▶ [Aim of the task]: From the records below, transcribe only the lines running from the one with "magnesium aluminate (MgAl2O4)" through the one with "parallel magnetic moments". Keep both of those end lines.

-------- Records shown

DFT results

Formula  Symmetry  System  Theory  Theoretical energy gap [eV]  measured
magnesium aluminate (MgAl2O4)  #160  -2.4% [11-20] uniaxial strain  LAK  5.9  -
magnesium zinc oxide MgZn2O3  #156  -  AM05  1.2  MgZn2O3 (alloy, P63mc): band gap 3.99 eV (film, optical transmission)
ordered Ba1.5Sr0.5GeO3  #164  (10-10) biaxial strain, ε = +1%  hybrid DFT (HSE06)  3.1  -
Ga2ZnIr2Co2Fe  #115  -  hybrid DFT (HSE06)  0.0  -
octasulfur monoxide (S8O)  #29  4 GPa  HSE06+D3(BJ)  3.0  -
AlCrGaInO6  #146  parallel magnetic moments  PBEsol+U  2.4  -
CV2  P-3m1  +2.4% uniaxial strain along [0001], other dimensions held  HISS  0.0  unstrained VC0.5 (alloy, orthorhombic, Pbcn): band gap 0 eV (a metal, no gap)
gallium (Ga)  #166  -  r²SCAN+SOC  0.0  Ga (Cmce): band gap 0 eV (a metal, no gap)
In2Ga5P6Sb  R3m  +2.25% biaxial strain in the (0001) plane  GW (G0W0 from r²SCAN)  0.8  -
barium hexaboride (BaB6)  #221  -  revPBE0  1.2  -
oxygen (O)  #139  6 GPa  HSE06+D3(BJ)  0.0  -
Cu2MgSiS2TeSe  #9  -  DFT (r2SCAN)  0.0  -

----------------

▶ [Answer for this exercise]:
magnesium aluminate (MgAl2O4)  #160  -2.4% [11-20] uniaxial strain  LAK  5.9  -
magnesium zinc oxide MgZn2O3  #156  -  AM05  1.2  MgZn2O3 (alloy, P63mc): band gap 3.99 eV (film, optical transmission)
ordered Ba1.5Sr0.5GeO3  #164  (10-10) biaxial strain, ε = +1%  hybrid DFT (HSE06)  3.1  -
Ga2ZnIr2Co2Fe  #115  -  hybrid DFT (HSE06)  0.0  -
octasulfur monoxide (S8O)  #29  4 GPa  HSE06+D3(BJ)  3.0  -
AlCrGaInO6  #146  parallel magnetic moments  PBEsol+U  2.4  -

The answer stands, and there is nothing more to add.